PROBLEM TO SOLVE:
Use the forum post on creating a wave identifier in Stata to answer these questions briefly.
1. How many waves of the SHARE panel data sets is the poster analyzing?
2. Which unique identifier was used to merge the modules?
3. In the code line containing "if _n==3 & firstwave==1", what value replaces wave?

Announcement

Collapse
No announcement yet.
X
  • Filter
  • Time
  • Show
Clear All
new posts

  • Creating a wave identifier - observations wrongly mapped

    Hello,

    I am quite new to Stata and this is my first post and I would really appreciate any help. I am working on my master's thesis and I am doing some empirical analysis on 5 waves of the SHARE panel data sets. Hence, I had to append the 5 datasets and also merge the different modules of each wave. I merged before appending. To do this, I used the unique identifier of each observation (mergeid). After appending, I also created a wave identifier so I can uniquely identify each wave's observations in the combined dataset.

    After creating the wave identifier (without syntax errors), I realized that some variables that were not present in the first and second waves in the original datasets had some observations in the combined dataset. Please see my code below.


    sort mergeid , stable
    by mergeid: gen wave = 1 if _n==1

    bysort mergeid: replace wave = 1 if _n==1 & firstwave==1 & hhid4~="" & hhid5~=""
    bysort mergeid: replace wave = 2 if _n==2 & firstwave==1 & hhid4~="" & hhid5~=""
    bysort mergeid: replace wave = 4 if _n==3 & firstwave==1 & hhid4~="" & hhid5~=""
    bysort mergeid: replace wave = 5 if _n==4 & firstwave==1 & hhid4~="" & hhid5~=""
    bysort mergeid: replace wave = 6 if _n==5 & firstwave==1 & hhid4~="" & hhid5~=""

    bysort mergeid: replace wave = 2 if _n==1 & firstwave==2 & hhid4~="" & hhid5~=""
    bysort mergeid: replace wave = 4 if _n==2 & firstwave==2 & hhid4~="" & hhid5~=""
    bysort mergeid: replace wave = 5 if _n==3 & firstwave==2 & hhid4~="" & hhid5~=""
    bysort mergeid: replace wave = 6 if _n==4 & firstwave==2 & hhid4~="" & hhid5~=""

DATA RECORDS:
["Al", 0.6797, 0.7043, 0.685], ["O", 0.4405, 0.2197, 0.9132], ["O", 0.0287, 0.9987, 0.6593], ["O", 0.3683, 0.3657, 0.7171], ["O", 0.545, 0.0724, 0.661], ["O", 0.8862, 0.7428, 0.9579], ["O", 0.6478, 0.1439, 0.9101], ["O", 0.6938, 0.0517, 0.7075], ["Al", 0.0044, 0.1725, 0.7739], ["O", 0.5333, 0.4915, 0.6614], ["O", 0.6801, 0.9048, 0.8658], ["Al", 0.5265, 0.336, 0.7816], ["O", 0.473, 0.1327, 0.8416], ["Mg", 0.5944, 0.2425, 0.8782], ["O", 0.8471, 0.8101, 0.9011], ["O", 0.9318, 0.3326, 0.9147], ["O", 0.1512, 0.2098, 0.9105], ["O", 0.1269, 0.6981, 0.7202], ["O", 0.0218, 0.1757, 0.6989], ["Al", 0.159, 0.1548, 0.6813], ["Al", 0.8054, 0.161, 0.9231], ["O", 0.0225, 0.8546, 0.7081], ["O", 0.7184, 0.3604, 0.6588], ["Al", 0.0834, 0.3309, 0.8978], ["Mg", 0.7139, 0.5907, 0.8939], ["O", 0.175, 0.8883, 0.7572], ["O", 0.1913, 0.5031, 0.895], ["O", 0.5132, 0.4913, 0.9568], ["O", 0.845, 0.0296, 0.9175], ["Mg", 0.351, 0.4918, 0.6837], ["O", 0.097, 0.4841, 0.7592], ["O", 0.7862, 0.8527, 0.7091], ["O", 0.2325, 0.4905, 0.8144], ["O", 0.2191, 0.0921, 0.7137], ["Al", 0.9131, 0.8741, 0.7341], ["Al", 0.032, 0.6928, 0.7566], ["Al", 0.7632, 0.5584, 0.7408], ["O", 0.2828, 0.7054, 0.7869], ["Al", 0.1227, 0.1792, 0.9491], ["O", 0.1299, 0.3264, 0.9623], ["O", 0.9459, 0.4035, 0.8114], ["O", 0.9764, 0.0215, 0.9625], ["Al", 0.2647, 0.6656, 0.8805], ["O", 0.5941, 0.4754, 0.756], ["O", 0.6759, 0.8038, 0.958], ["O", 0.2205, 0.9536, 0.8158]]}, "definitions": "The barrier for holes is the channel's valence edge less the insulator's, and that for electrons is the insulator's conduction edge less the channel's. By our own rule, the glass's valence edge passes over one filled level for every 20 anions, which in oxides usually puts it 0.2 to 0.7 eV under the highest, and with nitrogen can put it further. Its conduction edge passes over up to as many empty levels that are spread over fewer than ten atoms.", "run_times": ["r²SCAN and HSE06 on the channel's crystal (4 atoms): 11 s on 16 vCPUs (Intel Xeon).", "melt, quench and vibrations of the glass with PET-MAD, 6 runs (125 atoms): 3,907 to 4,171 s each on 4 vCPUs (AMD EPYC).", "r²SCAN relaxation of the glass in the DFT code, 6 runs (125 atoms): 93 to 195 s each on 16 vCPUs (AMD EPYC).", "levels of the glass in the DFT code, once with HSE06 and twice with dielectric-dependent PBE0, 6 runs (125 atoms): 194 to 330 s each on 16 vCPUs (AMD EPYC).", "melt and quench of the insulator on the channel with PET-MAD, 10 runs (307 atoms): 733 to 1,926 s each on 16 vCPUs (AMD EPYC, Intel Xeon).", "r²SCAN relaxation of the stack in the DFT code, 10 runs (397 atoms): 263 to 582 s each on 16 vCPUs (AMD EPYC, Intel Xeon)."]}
==
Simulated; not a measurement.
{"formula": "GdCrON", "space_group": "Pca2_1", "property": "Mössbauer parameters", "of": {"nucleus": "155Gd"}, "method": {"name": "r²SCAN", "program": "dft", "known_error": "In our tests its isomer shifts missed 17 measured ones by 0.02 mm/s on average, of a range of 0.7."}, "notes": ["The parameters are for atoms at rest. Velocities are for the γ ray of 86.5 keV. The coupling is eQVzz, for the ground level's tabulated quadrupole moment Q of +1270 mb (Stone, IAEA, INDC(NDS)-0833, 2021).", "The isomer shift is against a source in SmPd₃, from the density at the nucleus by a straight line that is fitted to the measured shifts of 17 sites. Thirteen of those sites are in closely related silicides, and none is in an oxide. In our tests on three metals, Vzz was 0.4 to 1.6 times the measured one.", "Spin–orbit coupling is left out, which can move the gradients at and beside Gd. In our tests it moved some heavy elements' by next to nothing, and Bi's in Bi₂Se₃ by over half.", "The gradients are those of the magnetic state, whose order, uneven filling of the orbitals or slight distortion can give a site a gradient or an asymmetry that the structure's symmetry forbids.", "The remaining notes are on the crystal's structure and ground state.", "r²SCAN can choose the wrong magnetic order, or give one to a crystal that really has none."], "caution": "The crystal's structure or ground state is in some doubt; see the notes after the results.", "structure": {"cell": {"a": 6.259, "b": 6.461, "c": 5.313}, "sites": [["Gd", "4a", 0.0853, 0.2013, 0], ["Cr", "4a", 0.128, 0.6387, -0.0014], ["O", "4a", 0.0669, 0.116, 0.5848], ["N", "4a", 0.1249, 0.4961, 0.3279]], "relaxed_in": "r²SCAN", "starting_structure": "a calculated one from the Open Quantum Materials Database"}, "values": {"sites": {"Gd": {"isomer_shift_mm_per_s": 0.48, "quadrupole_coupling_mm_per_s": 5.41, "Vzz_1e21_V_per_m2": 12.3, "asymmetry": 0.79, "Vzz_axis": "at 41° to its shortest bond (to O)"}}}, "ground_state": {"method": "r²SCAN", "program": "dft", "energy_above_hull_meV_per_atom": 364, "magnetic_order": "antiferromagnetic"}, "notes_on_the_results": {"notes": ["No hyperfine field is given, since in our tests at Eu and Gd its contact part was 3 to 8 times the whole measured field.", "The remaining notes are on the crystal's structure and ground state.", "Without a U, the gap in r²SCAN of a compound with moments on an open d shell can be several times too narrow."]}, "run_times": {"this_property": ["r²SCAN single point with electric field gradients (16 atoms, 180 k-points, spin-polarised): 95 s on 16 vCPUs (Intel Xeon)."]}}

COMPLETED EXERCISE:
1. 5
2. mergeid
3. 4